The bluntnose sixgill shark is sold for its meat and oil.[4]

The bluntnose sixgill shark is listed as Near Threatened by the International Union for Conservation of Nature (IUCN) because, despite its extensive range, its longevity and popularity as a sport fish makes it vulnerable to exploitation and unable to sustain targeted fishing for very long. Although population data is lacking in many areas for this species, certain regional populations have been classified as severely depleted. Although it is usually caught as bycatch, it is also caught for food and sport.[1] In June 2018, the New Zealand Department of Conservation classified the bluntnose sixgill shark as "Not Threatened" with the qualifiers "Data Poor" and "Secure Overseas" under the New Zealand Threat Classification System.[29]

This species is rather harmless to humans unless provoked.[4]

Recent research


Blue Planet II


Blue Planet II, a documentary on marine organisms produced by the BBC, featured an episode focusing on deep sea organisms and environments. In this episode, bluntnose sixgill sharks were filmed feeding on a whale fall. In behind-the-scenes footage, the sharks attacked the deep sea submersible as crew members tried to collect the video footage. Thinking that they were competition, the sharks used their bodies to try to fend off the submarine, only leaving it behind once they realized that the sub was not there to feed.[30][31] The film crew was able to obtain useful video footage of the sixgills that they later featured in the episode. As a worldwide, well-known, scientific platform, it hence helped with the awareness of the existence of these species of sharks.

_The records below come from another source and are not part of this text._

| formula | symmetry | functional | cell volume per atom [Å³ per atom] | measured |
|---|---|---|---|---|
| Bi1 Cu1 Se1 Te1 | Pmc21 | PET-OMAD-S (machine-learned potential) | 26.7 | - |
| ordered Ba0.5Sr0.5ZrO3 | Pmn21 | SevenNet-l3i5 (machine-learned potential) | 14.9 | - |
| ordered BaHf0.5Zr0.5O3 | P4/mmm | r2SCAN+D3(BJ)-ATM | 14.6 | - |
| Al1 Ni1 Y1 | P-62m | PET-OMat-S (machine-learned potential) | 18.2 | - |
| NiSnO2Cl2 | Pmm2 | rev-vdW-DF2 | 17.2 | - |
| LaNiSi2 | Cmcm | GGA-PBE | 18.1 | - |
| As1 Bi1 Ga1 In1 | R3m | GGA-PBEsol | 29.9 | - |
| W | - | GGA-PBE | 16.1 | volume 15.85 Å³/atom (298 K, diffraction) |
| anatase-type SnO2 | - | r²SCAN | 13.6 | SnO2 (P42/mnm): volume 11.97 Å³/atom (diffraction) |
| AsP3Nb4O16 | P1 | SevenNet-0 (machine-learned potential) | 13.9 | - |
| Hf1 Mo1 N2 O2 | C2/m | r²SCAN | 13.8 | - |
| ordered Sn0.5Ge0.5N | Ima2 | PET-OMat-S (machine-learned potential) | 14.4 | - |
| Fe3CoNi4 | Pm | EAM (force field) | 11.2 | - |
| Sn | Fm-3m | CHGNet 0.3.0 (machine-learned potential) | 28.1 | Sn (I41/amd): volume 27.06 Å³/atom (298 K, diffraction) |
| ordered Li2MgSi0.5Ge0.5O4 | Pm | vdW-DF | 11.3 | - |
| Mg1 Sc1 Si8 Zr6 | C2 | GGA-PBE | 17.8 | - |
| Ge1 N4 Si2 | P21/m | GFN1-xTB (tight binding) | 11.8 | - |
| Bi1 O3 Ru1 | R3c | GGA-PBE | 12.3 | - |
| Al1 As4 B1 In2 | Pmm2 | DFT-LDA | 22.0 | - |
| Co1 Ni1 Si4 | I41/amd | MACE-MPA-0 (machine-learned potential) | 13.1 | - |
| ordered Hf0.5Ti0.5Si0.5Ge0.5 | Pmmm | GGA-PBE | 17.0 | - |
| ordered SnS1.25Te0.75 | Pm | PBE+D3(BJ) | 25.7 | - |
| ordered Na2Ba0.5Sr0.5CdSb2 | Pm | GGA-PBEsol | 29.6 | - |
| Al6 As1 P2 Sb3 | P31m | r²SCAN | 25.2 | - |
| K1 Li4 Nb1 O5 | P-1 | GGA-PBEsol | 10.8 | - |
| ordered Ge0.25Sn0.25Si0.5O2 | P2/m | SevenNet-l3i5+D3(BJ) (machine-learned potential) | 9.3 | - |
| rock-salt BaSe | Fm-3m | r2SCAN+D3(BJ) | 36.3 | volume 35.94 Å³/atom (diffraction) |
| Cs3RbBr2I2 | I4mm | PET-OMat-S (machine-learned potential) | 45.4 | - |
| Si3Ge5 | P-43m | PET-OMat-S (machine-learned potential) | 22.4 | - |
| Al1 In2 N6 Sc3 | Pmm2 | SevenNet-l3i5 (machine-learned potential) | 11.6 | - |
| InGaSb2 | P3m1 | PET-OMat-S (machine-learned potential) | 33.4 | - |
| ordered Na0.5Li0.5Ta0.5Nb0.5O3 | R3 | r²SCAN | 11.3 | - |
DFT results

Ca2MgAg4Zn3 (#115) | HSE06 | lowest optical-branch frequency at the BZ center (negative for an imaginary mode) 46.44 cm^-1
TaPtSe4 (#10) | r2SCAN+D3(BJ) | heat of formation -0.56 eV/atom
ZrHfGa4 (#191) | PET-OMat-S (machine-learned potential) | C44 57.50 GPa | Poisson's ratio (Hill) 0.328 | polycrystalline P-wave velocity 4.334 km/s | polycrystalline shear wave velocity 2.191 km/s | Debye characteristic temperature from elastic data 279.9 K
zhangpeishanite (BaFCl) | PBEsol (remark: without LO-TO splitting) | highest Γ-point phonon frequency 284 cm^-1
C28H24N2O4S4 (#2) | r2SCAN+D3(BJ) | average volume per atom 10.1 A^3/atom; vs observed: volume = 10.78 Å³/atom (296 K, diffraction)
CsKInBi (#160) | r2SCAN (remark: without LO-TO splitting) | highest Γ-point phonon frequency 147 cm^-1
K2NiCl5 (#107), lattice parameters set to Rb2NiCl5 values | HISS | highest spin moment of any atom 1.028 μB
PbGe3S2Te2 (R-3m) | SCAN+rVV10 | calculated direct gap E_g,dir 0.451 eV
Computed values

According to HSE06, a neutral N-site vacancy (V_N) (site 1 of 2) in monoclinic AlInScN3 (C2/c, #15) (36-atom host supercell) has a calculated maximum gap around the Fermi energy of 1.910 eV and a calculated E_LUMO − E_HOMO of 0.000 eV. According to HSE06, the (001) orthorhombic perovskite VScO3 surface (slab thickness = 10.0 Å) has an ionization energy of 4.90 eV.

Simulation summary

- InMnPt₆ (space group #225): r²SCAN Mn 3d orbital occupancy per atom 5.4, band center ε_3d − EF of occupied Mn states -2.86 eV, Pt 5d orbital occupancy per atom 9.0, band center ε_5d − EF of occupied Pt states -3.26 eV, In 5s orbital occupancy per atom 1.1, band center ε_5s − EF of occupied In states -6.74 eV
- S₄SbTl₃ (space group #2): r2SCAN+rVV10 S 3p orbital occupancy per atom 4.6, occupied S 3p band center relative to the valence band maximum -2.09 eV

DFT results

cubic Ni4N, biaxially strained by +0.5% in the (110) plane by PBEsol → net moment 0.3 μB per atom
Q: What does PBE give for Ni (Fm-3m, no. 225)?
A: The average volume per atom is 11 Å³/atom.
Experimentally, Ni (Fm-3m) has a volume of 10.94 Å³/atom (diffraction).

Task: estimate the r2SCAN+rVV10 result for LiMgAs (P4/nmm).
Answer: theoretical bandgap energy 0.0 eV

Task: estimate the PBEsol result for Hg2MgZnS4 (P3m1) (2 + 2 superlattice).
Answer: formation energy per atom -0.6 eV per atom

Task: estimate the MACE-MPA-0 (machine-learned potential) result for AgAuPdSn (Pmn2$_{1}$, no. 31).
Answer: elastic-constant Debye temperature T$_{D}$ 154.4 K

Q: What does PBE+D3+SOC give for InGaNAs (P3m1)?
A: The D(E) averaged from about 0.4 eV below to about 0.4 eV above E$_{F}$ is 0.098 states/eV per atom.

Q: What does r²SCAN give for ordered Zr$_{0.5}$Ti$_{0.5}$MoN$_{2}$ (Pmm2, no. 25) (2 + 2 superlattice)?
A: The D(E) averaged from about 0.4 eV below to about 0.4 eV above E$_{F}$ is 0.480 states/eV per atom.

Q: What does PBEsol give for ordered Cd$_{0.25}$Hg$_{0.25}$Zn$_{0.5}$Se$_{0.5}$Te$_{0.5}$ (Pc, no. 7) (2 + 2 superlattice)?
A: The mean Hg–neighbor distance (4 nearest neighbors) is 2.695 Å and the mean Cd–neighbor distance (4 nearest neighbors) is 2.678 Å.

Q: What does PBE0@PBE give for ordered In$_{0.5}$Ga$_{0.5}$AlO$_{3}$ (Pm, no. 6) (2 + 2 superlattice)?
A: The theoretical bandgap energy is 5.0 eV.

Q: What does revPBE give for ordered Zr$_{0.5}$Ti$_{0.5}$ (P-3m1, no. 164) (4 + 4 superlattice)?
A: The D(E) averaged from about 0.4 eV below to about 0.4 eV above E$_{F}$ is 1.285 states/eV per atom.

Q: What does PBE give for FeNiSeTe (P3m1) (3 + 3 superlattice)?
A: The D(E) averaged from about 0.4 eV below to about 0.4 eV above E$_{F}$ is 0.982 states/eV per atom, the spin polarization near E$_{F}$ is -33.89 % and the maximum site-projected spin moment is 2.388 μB.

Task: estimate the r2SCAN+D3(BJ) result for CsAuO (Cmcm, no. 63).
Answer: average volume per atom 30 Å³/atom
Experimentally, CsAuO (I4/mmm) has a volume of 26.54 Å³/atom (diffraction).

Task: estimate the SevenNet-l3i5 (machine-learned potential) result for Cs$_{2}$HgPbF$_{6}$ (P4/mmm, no. 123) (1 + 1 superlattice).
Answer: average volume per atom 22 Å³/atom

Task: estimate the HSE06 result for a 2D sheet of InSbSe$_{2}$Te (two layers, turned 180°, Te over Se).
Answer: theoretical bandgap energy 0.2 eV

Q: What does PW91 give for 3C-Ag?
A: The average volume per atom is 18 Å³/atom.
In the lab, Ag (Fm-3m) shows a volume of 16.87 Å³/atom (diffraction).

Task: estimate the LDA result for full-Heusler Co$_{2}$FeSi (remark: doubtful).
Answer: D(E) averaged from about 0.4 eV below to about 0.4 eV above E$_{F}$ 0.879 states/eV per atom and spin polarization near E$_{F}$ -50.17 %

Task: estimate the PBE result for Li$_{2}$NbBiO$_{6}$ (R32, no. 155) (2 + 2 superlattice).
Answer: hole effective mass (harmonic mean over directions) 4.690 m_e

Task: estimate the LAK result for In$_{2}$Ga$_{2}$P$_{2}$BiSb (P3m1, no. 156) (1 + 1 superlattice).
Answer: D(E) averaged from about 0.4 eV below to about 0.4 eV above E$_{F}$ 0.186 states/eV per atom

Task: estimate the LDA result for a 2D sheet of TaSTe (two layers, parallel, S over S) (remark: doubtful).
Answer: work function 4.4 eV

Task: estimate the LDA result for a two-dimensional structure of AsBrCd2 (two monolayers in the same orientation, cadmium above cadmium) (remark: doubtful).
Answer: work function 4.8 eV

Q: What does PBE+D3 give for a 2D sheet of Sb$_{2}$Te$_{3}$ (two layers, turned 180°, Te over Sb)?
A: The theoretical bandgap energy is 0.5 eV.

Q: What does PET-OMat-S (machine-learned potential) give for ordered CoNiSi$_{0.5}$Ge$_{1.5}$ (Pm, no. 6) (1 + 1 superlattice)?
A: The isotropic shear modulus μ (Hill approximation) is 64.26 GPa, the polycrystalline Young's modulus (Hill) is 169.2 GPa and the maximum zone-centre vibrational frequency of the computational cell is 380.7 cm-1.

Task: estimate the rev-vdW-DF2 result for a sheet of SnBiSbTe4 (two layers, parallel, Te over a deeper Te) (remark: doubtful).
Answer: ionization energy 5.0 eV

Task: estimate the GLLB-SC result for CaPbCl$_{4}$ (R-3m, no. 166) (1 + 1 superlattice) (remark: doubtful).
Answer: hole effective mass (harmonic mean over directions) 1.095 m_e

Task: estimate the PBE result for Hf$_{2}$CoP (P2$_{1}$/m, no. 11).
Answer: formation energy per atom -0.9 eV per atom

Calculated properties

[transition-state theory on ωB97M-V//r2SCAN+rVV10] a-SiO₂ with an OH site density of 4.1 sites/nm², reaction O-H* + Hf(NEtMe)4 → O-Hf(NEtMe)3* + HNEtMe (Hf(NEtMe)4 = tetrakis(ethylmethylamido)hafnium) at a full inhibitor layer of bis(dimethylamino)dimethylsilane (bound by SiMe2(NMe2)2 + H* → SiC4H12N* + C2H7N; 2.1 per nm²), less one molecule per cell,, 1.45 nm² periodic slab, gas held at 10 Pa (remark: not checked against measurements; one patch of a glass that a learned potential made; the reference layer relaxed to a lower form; the slab has a lower form; with estimated vibrations): Arrhenius activation energy of the surface reaction starting from the adsorbed state at 250 °C = 0.22 eV, log10 of the first-order rate constant for reaction of the adsorbed species, in s⁻¹, at 250 °C = 11.1, base-10 logarithm of the reverse rate coefficient in s⁻¹ at 250 °C = 1.2, log10(k_des/s⁻¹) of the gaseous product at 250 °C = 12.8, log10 γ (γ = reaction probability per collision) at 250 °C = -0.8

Calculated properties

compound & system & method & remark & segregation energy from the same sort of site in bulk NiAl (negative if bound) (most stable site) [eV] \\
\hline
tin on the Ni sublattice at the Σ3 (112)[1$\bar{1}$0] symmetric tilt grain boundary in NiAl with the CsCl structure & 1.24 solute atoms per nm² & r2SCAN meta-GGA & not checked against measurements & -0.76 \\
Computed values

iron oxide Fe2O3 (space group C2/m) by r2SCAN+U+rVV10 -> heat of formation -1.66 eV per atom [observed: Fe2O3 (α, R-3c): formation enthalpy = -824.2 kJ/mol (298 K)]
Cu2Sb-type MnAlGe (space group P4/nmm) by r2SCAN -> heat of formation -0.20 eV per atom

Tagging sixgills in their natural habitat


Since 2005, scientists have successfully been able to tag sixgill sharks as a means of studying their behavior. With this being said, however, as of 2019, there has yet to be a sixgill tagged in its natural deep-sea habitat. Researchers from Florida State University, the Florida Museum of Natural History, the Cape Eleuthera Institute, and OceanX hence decided to join forces to tag a deep-sea shark through use of a submersible, and they succeeded in doing so.[32] After 3 months of leaving the tag on the sixgill, the tag was thought to float up to the surface where scientists will be able to collect the data from that tag. Overall, this study showed how advancements in technology has helped scientists be better able to study marine life. Instead of having to go on an expedition for years at a time, the scientists here simply had to attach a tag onto the sixgill once and collect the data another time. The tag simply showed behavioral results of the sixgills.